'A plane taking off is as much of a miracle as an elephant flying...' |
ORDINARY phrases cannot quite sum
up the charm of Bhajju Shyam. It seems unfair to describe his adventures in London as those of an
innocent in wonderland. Or to paraphrase his take on the British capital across
the urban-rural global divide. Or to negotiate his unusual vision of western
mores as the quirky insights of a Gond tribal artist from Madhya Pradesh.
Bhajju’s first publication, “The London Jungle Book,” co-published by
Chennai-based Tara Publishing and the Museum of London,
was released at Barista’s on St. Mark’s Road on March 5, courtesy the British
Council.
His very individualistic travelogue
brilliantly recreates Bhajju’s first trip abroad in 2002 to paint traditional
Gond panels at London’s
Masala Zone restaurant over two months with fellow adivasi painter Ram Singh
Urvethi, at the instance of cultural czar Rajeev Sethi. While Bhajju’s
interpretative visuals are stunning, his narrative ~ fine-tuned by Tara’s Sirish Rao and Gita Wolf ~ is deeply autobiographical.

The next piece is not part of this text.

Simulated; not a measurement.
{"material": "amorphous SiO₂/largely crystalline HfO₂ with an oxide layer of 75% Sr and 25% Li", "family": "dipole layers between amorphous silica and largely crystalline hafnia", "design": {"dopant": "Sr", "codopant": "Li", "share": 25}, "added_cations_1e14_per_cm2": {"Li": 1.81, "Sr": 5.44}, "method": "Learned potentials made this structure. NEP89 quenched the two films, and PET-MAD relaxed them, and then, with every mass set to 25 u, melted the middle of the stack at 5000 K, held it at 3200 K for 4.5 ps, cooled it to 1400 K in 9 ps and then to 100 K, and relaxed it. r²SCAN at 500 eV (PAW, Γ point, dipole correction) then relaxed it for up to 12 steps, towards 0.12 eV/Å. Atoms tagged 0 stayed where the potentials put them, and those tagged 2 moved as one body. The undoped stacks' and crystalline oxides' values were calculated beforehand in the DFT code, with the same PAW files. A threshold shift is the vacuum step of a blank, which is the same stack with a layer of HfO₂, less this stack's.", "check_against_measurements": "This method missed its check: for six elements, differences between mean shifts were 0.32 V off, where 0.25 was allowed and predicting no change gives 0.44. That supports a large change's direction, and not its size. The other quantities are unchecked. No measured shift was compared for Li. Measured with Sr alone, in other stacks: the most negative of five caps of unknown dose (Kirsch et al., Applied Physics Letters, 2008), whose shifts were 0.25 to 0.6 V in size (Sivasubramani et al., VLSI Symposium 2007).", "limits": "There is no silicon channel, gate metal or fixed charge, and the layer was put at the interface by hand. The potentials have no explicit long-range electrostatics. PET-MAD's energies favour large dipoles more than r²SCAN's do, so it probably exaggerates differences between layers. The slab's free faces can set its gap. The melt's height is fixed by an assumed volume for each oxide, which the added thickness mostly repeats.", "note": "This is one small glass. Its step scatters from glass to glass by 0.6 to 1.2 V, depending on the layer, so only the mean of many is a prediction. A state's shares are as the DFT code divides it among the atoms, and another division would give other shares.", "zero_of_the_shifts": "The blank only adds HfO₂ to HfO₂, which should shift nothing, yet its vacuum step lies 0.26 ± 0.05 V from that of the stack with no layer, for an unknown cause. So the zero of these shifts is unsure by about that much, and those from the blank were mostly more negative than the measured ones.", "threshold_shift_of_all_cells_V": {"mean": -1.219, "standard_error": 0.075, "cells": 128, "mean_from_the_stack_with_no_layer": -0.954}, "r2SCAN": {"vacuum_step_hafnia_less_silica_eV": -0.718, "slab_gap_eV": 4.083, "highest_filled_state_shares": {"O": 0.92, "Si": 0.0, "Hf": 0.03, "Sr": 0.05, "Li": 0.0}, "lowest_empty_state_shares": {"O": 0.4, "Si": 0.0, "Hf": 0.59, "Sr": 0.01, "Li": 0.0}, "threshold_shift_V": -0.704, "largest_force_left_eV_per_angstrom": 1.167, "dopants": {"Li": {"effective_coordination_number": 3.29, "oxygen_bond_angstrom": 1.98, "share_of_its_oxygens_on_Si": 0.62, "share_of_its_oxygens_on_Hf": 0.38}, "Sr": {"effective_coordination_number": 5.23, "oxygen_bond_angstrom": 2.51, "share_of_its_oxygens_on_Si": 0.5, "share_of_its_oxygens_on_Hf": 0.5}}, "Si_O_Si_bridges": 44, "oxygens_on_one_Si": 8, "O_O_bonds": 0}, "structure_from_the_learned_potentials": {"cell_angstrom": [10.5, 10.5, 29.0], "elements": "O O Si O O O O O O Si Si O Si Si Si O O O Si O O O Si O O O Si Si O O Si O O O Si O Si O O Si O O O O O Si O Si O Si Si O O Si Si Si O O O O O Si O O O O Si Si O O O O Hf Hf O Hf O O Hf O Hf O O Hf Hf O Hf O Hf O O O O O O Hf O O O O O Hf O Hf O O Hf Hf O O Hf O O O O O O O O O Hf O O O O Hf O O Hf Hf Hf O O Hf O Hf Hf O O O O O Hf O Sr Sr O Sr O Li O Sr Li O O Sr Sr O O", "tags": "100001000111110101000100000111101001000111011101100111001001000100101010111212121111222121222211111122111121212122212122121122121111222222221122111111111111111", "positions_angstrom": [[7.621, 2.69, 13.658], [2.27, 1.735, 8.637], [4.449, 5.534, 6.439], [8.019, 7.15, 5.447], [8.524, 3.012, 6.671], [10.173, 5.407, 10.636], [5.318, 6.712, 5.698], [0.569, 9.319, 8.887], [6.514, 10.289, 7.937], [2.705, 0.662, 9.856], [1.902, 8.876, 11.538], [5.76, 9.079, 9.948], [0.677, 3.272, 13.325], [2.877, 1.344, 14.571], [6.81, 8.898, 8.754], [10.139, 3.388, 14.506], [5.598, 1.404, 6.074], [8.327, 9.045, 9.407], [6.651, 0.181, 6.339], [6.735, 7.722, 7.644], [9.37, 0.597, 8.09], [4.145, 1.589, 13.486], [8.494, 4.187, 7.784], [1.124, 5.967, 8.562], [9.398, 8.479, 7.138], [2.342, 7.92, 7.416], [1.857, 1.486, 7.049], [9.667, 3.853, 10.52], [3.99, 1.042, 10.732], [6.594, 5.358, 13.034], [7.542, 2.452, 12.094], [7.057, 4.287, 8.484], [3.293, 3.223, 11.678], [2.818, 5.676, 6.345], [5.484, 4.293, 8.829], [1.676, 4.558, 13.22], [4.62, 2.615, 6.572], [8.17, 0.663, 5.902], [8.886, 5.684, 7.368], [5.12, 8.517, 11.36], [1.154, 8.91, 12.927], [5.392, 4.58, 10.443], [1.88, 10.378, 6.817], [3.504, 8.582, 11.522], [0.095, 3.037, 11.707], [1.047, 6.155, 10.159], [4.791, 5.529, 8.034], [2.829, 4.699, 12.099], [5.848, 9.343, 12.504], [1.972, 9.331, 8.05], [1.638, 6.504, 7.096], [8.109, 0.96, 11.792], [1.536, 1.848, 13.659], [5.576, 5.502, 11.831], [9.27, 1.555, 6.767], [6.573, 7.714, 6.025], [1.195, 7.68, 10.654], [0.367, 1.914, 6.49], [4.869, 4.063, 5.839], [8.174, 3.571, 11.071], [4.868, 2.918, 8.173], [9.285, 6.987, 6.485], [3.149, 9.836, 9.042], [5.922, 2.288, 11.746], [9.59, 3.572, 8.812], [6.321, 9.27, 5.552], [4.353, 2.062, 11.931], [9.541, 9.507, 8.394], [1.649, 10.472, 10.952], [3.066, 2.214, 6.252], [2.307, 5.356, 10.742], [0.346, 6.641, 6.094], [4.895, 4.28, 19.366], [8.522, 4.257, 19.425], [10.086, 0.023, 19.858], [3.148, 0.671, 22.016], [7.782, 2.668, 16.83], [8.398, 9.763, 21.537], [4.881, 9.526, 19.401], [6.646, 7.358, 23.551], [8.191, 8.855, 16.181], [8.433, 5.447, 17.866], [10.224, 3.276, 18.967], [6.621, 1.717, 18.051], [10.147, 5.918, 22.027], [3.144, 4.544, 23.501], [8.401, 3.254, 23.124], [5.034, 8.17, 17.858], [4.899, 8.506, 23.122], [6.607, 8.394, 19.732], [1.399, 7.035, 21.735], [4.896, 1.789, 21.731], [4.898, 7.037, 21.733], [3.145, 9.795, 23.484], [4.886, 0.351, 17.763], [8.231, 9.656, 19.449], [9.761, 7.319, 15.976], [8.011, 0.023, 17.619], [0.855, 8.314, 18.151], [10.14, 5.755, 19.902], [10.146, 7.357, 23.55], [3.148, 5.918, 22.028], [3.223, 0.485, 19.841], [1.348, 4.434, 19.433], [6.642, 0.46, 19.851], [3.181, 5.619, 19.889], [6.647, 5.921, 22.024], [3.276, 1.669, 17.837], [10.151, 2.104, 23.544], [4.988, 2.898, 17.846], [8.398, 8.508, 23.122], [2.887, 3.174, 19.135], [8.403, 4.513, 21.545], [1.402, 1.788, 21.725], [1.393, 9.76, 21.537], [6.848, 3.108, 19.512], [6.65, 9.8, 23.494], [3.103, 8.472, 19.404], [4.903, 9.761, 21.538], [10.152, 4.547, 23.502], [1.463, 9.832, 19.319], [3.148, 2.101, 23.551], [6.623, 5.602, 19.876], [1.439, 5.662, 17.831], [4.893, 4.511, 21.545], [4.897, 3.254, 23.126], [8.548, 8.066, 18.21], [6.648, 4.547, 23.496], [3.245, 6.96, 17.991], [6.634, 6.882, 18.206], [10.139, 6.741, 17.806], [9.36, 10.072, 15.094], [8.396, 7.037, 21.733], [10.15, 0.669, 22.018], [6.648, 2.107, 23.547], [1.398, 8.504, 23.122], [6.648, 0.672, 22.019], [3.15, 7.355, 23.553], [10.147, 9.798, 23.492], [8.399, 1.788, 21.731], [1.53, 0.611, 17.779], [4.894, 5.654, 17.919], [1.4, 3.253, 23.123], [1.398, 4.509, 21.542], [6.436, 0.603, 14.066], [8.0, 4.581, 15.079], [7.031, 6.948, 16.22], [5.276, 7.272, 14.601], [5.612, 6.999, 11.234], [4.646, 9.477, 16.404], [3.203, 7.428, 16.114], [9.946, 1.659, 16.588], [6.913, 10.318, 11.09], [2.969, 2.256, 15.908], [4.103, 5.499, 12.657], [10.164, 0.311, 12.815], [1.278, 8.62, 15.308], [2.984, 10.322, 15.008], [6.405, 9.335, 15.5]]}, "structure_after_r2SCAN": {"cell_angstrom": [10.5, 10.5, 29.0], "elements": "O O Si O O O O O O Si Si O Si Si Si O O O Si O O O Si O O O Si Si O O Si O O O Si O Si O O Si O O O O O Si O Si O Si Si O O Si Si Si O O O O O Si O O O O Si Si O O O O Hf Hf O Hf O O Hf O Hf O O Hf Hf O Hf O Hf O O O O O O Hf O O O O O Hf O Hf O O Hf Hf O O Hf O O O O O O O O O Hf O O O O Hf O O Hf Hf Hf O O Hf O Hf Hf O O O O O Hf O Sr Sr O Sr O Li O Sr Li O O Sr Sr O O", "tags": "100001000111110101000100000111101001000111011101100111001001000100101010111212121111222121222211111122111121212122212122121122121111222222221122111111111111111", "positions_angstrom": [[7.589, 2.387, 13.556], [2.27, 1.735, 8.637], [4.449, 5.534, 6.439], [8.019, 7.15, 5.447], [8.524, 3.012, 6.671], [10.223, 5.375, 10.648], [5.318, 6.712, 5.698], [0.569, 9.319, 8.887], [6.514, 10.289, 7.937], [2.701, 0.662, 9.838], [1.883, 8.882, 11.493], [5.672, 8.832, 9.851], [0.732, 3.087, 13.112], [2.905, 1.353, 14.317], [6.81, 8.898, 8.754], [10.175, 3.16, 14.276], [5.598, 1.404, 6.074], [8.326, 9.036, 9.39], [6.651, 0.181, 6.339], [6.735, 7.722, 7.644], [9.37, 0.597, 8.09], [4.11, 1.86, 13.296], [8.494, 4.187, 7.784], [1.124, 5.967, 8.562], [9.398, 8.479, 7.138], [2.342, 7.92, 7.416], [1.857, 1.486, 7.049], [9.694, 3.834, 10.487], [4.039, 1.006, 10.655], [6.695, 5.141, 12.978], [7.549, 2.39, 11.961], [7.057, 4.287, 8.484], [3.294, 3.258, 11.262], [2.818, 5.676, 6.345], [5.484, 4.293, 8.829], [1.759, 4.349, 13.092], [4.62, 2.615, 6.572], [8.17, 0.663, 5.902], [8.886, 5.684, 7.368], [5.083, 8.576, 11.355], [1.166, 8.955, 12.885], [5.442, 4.761, 10.393], [1.88, 10.378, 6.817], [3.458, 8.479, 11.422], [0.167, 2.928, 11.518], [1.039, 6.198, 10.159], [4.791, 5.529, 8.034], [2.878, 4.644, 11.98], [5.665, 9.774, 12.215], [1.972, 9.331, 8.05], [1.638, 6.504, 7.096], [8.075, 0.995, 11.393], [1.552, 1.644, 13.383], [5.652, 5.491, 11.856], [9.27, 1.555, 6.767], [6.573, 7.714, 6.025], [1.062, 7.731, 10.636], [0.367, 1.914, 6.49], [4.869, 4.063, 5.839], [8.238, 3.632, 11.138], [4.868, 2.918, 8.173], [9.285, 6.987, 6.485], [3.149, 9.836, 9.042], [5.934, 2.386, 11.516], [9.59, 3.572, 8.812], [6.321, 9.27, 5.552], [4.368, 2.165, 11.727], [9.541, 9.507, 8.394], [1.655, 10.482, 10.918], [3.066, 2.214, 6.252], [2.375, 5.565, 10.783], [0.346, 6.641, 6.094], [4.97, 3.94, 18.865], [8.582, 3.793, 18.826], [10.205, -0.331, 19.329], [3.247, 0.274, 21.512], [8.109, 2.535, 17.004], [8.497, 9.366, 21.033], [5.001, 9.149, 18.909], [6.746, 6.961, 23.046], [8.295, 8.584, 15.734], [8.554, 5.144, 17.379], [10.398, 2.859, 18.532], [6.703, 1.39, 17.769], [10.247, 5.522, 21.523], [3.243, 4.147, 22.996], [8.5, 2.857, 22.619], [5.135, 7.823, 17.362], [4.998, 8.108, 22.617], [6.733, 8.036, 19.24], [1.498, 6.638, 21.23], [4.996, 1.392, 21.226], [4.997, 6.64, 21.228], [3.245, 9.398, 22.98], [5.013, 0.017, 17.303], [8.358, 9.308, 18.962], [9.893, 7.051, 15.51], [8.02, -0.273, 17.172], [1.05, 7.869, 17.75], [10.247, 5.346, 19.378], [10.245, 6.96, 23.046], [3.247, 5.521, 21.523], [3.318, 0.125, 19.331], [1.439, 4.076, 18.944], [6.731, 0.08, 19.397], [3.275, 5.264, 19.389], [6.746, 5.524, 21.52], [3.378, 1.309, 17.413], [10.251, 1.707, 23.039], [5.126, 2.539, 17.307], [8.497, 8.111, 22.618], [3.031, 2.809, 18.68], [8.502, 4.116, 21.04], [1.501, 1.391, 21.221], [1.492, 9.363, 21.032], [6.795, 2.736, 19.234], [6.749, 9.403, 22.989], [3.245, 8.104, 18.992], [5.002, 9.364, 21.034], [10.252, 4.15, 22.997], [1.59, 9.432, 18.864], [3.247, 1.704, 23.046], [6.731, 5.218, 19.35], [1.542, 5.268, 17.316], [4.992, 4.114, 21.04], [4.996, 2.857, 22.621], [8.728, 7.762, 17.746], [6.747, 4.15, 22.991], [3.275, 6.625, 17.556], [6.743, 6.543, 17.764], [10.258, 6.368, 17.3], [9.514, 9.874, 14.854], [8.496, 6.64, 21.229], [10.249, 0.272, 21.513], [6.747, 1.71, 23.042], [1.497, 8.107, 22.617], [6.747, 0.275, 21.514], [3.249, 6.958, 23.049], [10.246, 9.401, 22.988], [8.498, 1.391, 21.226], [1.697, 0.112, 17.236], [4.981, 5.325, 17.4], [1.5, 2.856, 22.619], [1.497, 4.112, 21.038], [6.113, 0.548, 14.102], [8.167, 4.477, 14.804], [7.194, 6.647, 15.809], [5.265, 6.886, 14.499], [5.704, 7.118, 11.739], [4.701, 9.184, 15.97], [3.193, 7.249, 15.727], [10.154, 1.446, 16.334], [6.468, 10.789, 10.801], [2.769, 2.209, 15.666], [4.188, 5.286, 12.647], [9.968, 0.178, 12.598], [1.363, 8.663, 15.19], [3.299, 10.396, 14.763], [6.519, 9.011, 15.013]]}, "run_times": ["melt and quench of 2 cells with the learned potential PET-MAD, 64 runs (159 atoms): 2,457 to 6,247 s each on 4 vCPUs (AMD EPYC, Intel Xeon).", "r²SCAN relaxation, 128 runs (159 atoms): 148 to 805 s each on 16 vCPUs (AMD EPYC, Intel Xeon).", "HSE06 single point, 4 runs (159 atoms): 485 to 818 s each on 16 vCPUs (AMD EPYC, Intel Xeon)."]}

On 33-year-old Bhajju’s pages, London becomes a brilliant
bestiary. He interprets Big Ben as a rooster, the Gond symbol for time. His
complex emotions at leaving his village
of Patangarh are rendered
as a sad-happy face, whose banyan-like strands of hair connect with
culture-specific images like a mango for food, a porcupine to ward off the evil
eye, or a cart loaded with life’s essentials. The black-clad London crowds who disappear into pubs each
evening are interpreted as bats.
Even a random sampling captures
this wide-eyed traveler’s zest for the experience. Under a picture of an ornate
blue-grey elephant in flight, Bhajju writes, “The heaviest animal I have ever
seen is an elephant. So that is the creature that came to my mind when I painted
the plane. A plane taking off is as much of a miracle as an elephant flying. I
have put the trees upside-down in the sky, and the clouds below, because flying
turned my world upside down.”
Speaking in Hindi, Bhajju later
explains during an interview at Hotel Grand Ashok, “I’ve only painted in my
village on festive or ritual occasions. When I didn’t earn enough, I even
worked as a security guard. At Patangarh, we work mainly with four natural
pigments. But now, I use so many acrylic colours.”
It was during a Tara-sparked 2003
illustrators’ workshop at Dakshinachitra, outside Chennai, that the publishers
first shared Bhajju’s London
experience. Over three months, the book finally took shape, a giant leap from
his inherited visual vocabulary.
Pointing to a tongue-in-cheek
self-portrait in orange legwear and fluorescent headgear, a black (very
British) brolly in hand, Bhajju says, “Here, I see myself as a Londoner on my
first trip. But when I went back in November 2004 for the book release at the Museum of London, there was less wonder in that
journey.”
“I got tired of telling my London stories to the
proud Patangarh villagers,” smiles Bhajju. “Instead of the traditional Gond
bard or bhujrukh, suddenly everyone ~ even the elders ~ wanted to listen to me.
I’m a villager who has traveled, but I know Patangarh is where I’ll always
belong. My parampara, my inheritance, is important to me.”
How does Bhajju feel about his
book’s Italian and Dutch translations?
Or the ongoing nine-month traveling UK exhibition of his art? “How
could I dream that my book would be so well-received? You know, there was an
English lady in a wheelchair who would visit the exhibition every day?”
exclaims Bhajju.
In Chennai, Tara
is already engaged with his second visual book ~ of fantastical creatures
created in his inimitable vein. And from March 8, an exhibition of Bhajju’s
drawings about the reach of radio, done for the BBC, will tour Madhya Pradesh
and Jharkhand.
Bhajju’s book raises core issues
within the visual debate. Is the contemporary-folk schism widening? Are we
re-tribalizing these artists by limiting their reach? How do we gauge
authenticity and ethnicity? Iconic crafts interpreter Jyotindra Jain brought
these into focus at the launch.
Last century, English anthropologist
Verrier Elwin married a Gond and settled among them. Today, as Bhajju observed
to his Tara editors, “Elwin sahib wrote about
my tribe; now it is my turn to write about his!” A case of tilting scales? Or
one in which the former empire bites back?
(The Hindu Metroplus, Bangalore, March 2005)
(The Hindu Metroplus, Bangalore, March 2005)
This is one of my favourite books and I was happy to 'meet' the author in this interview.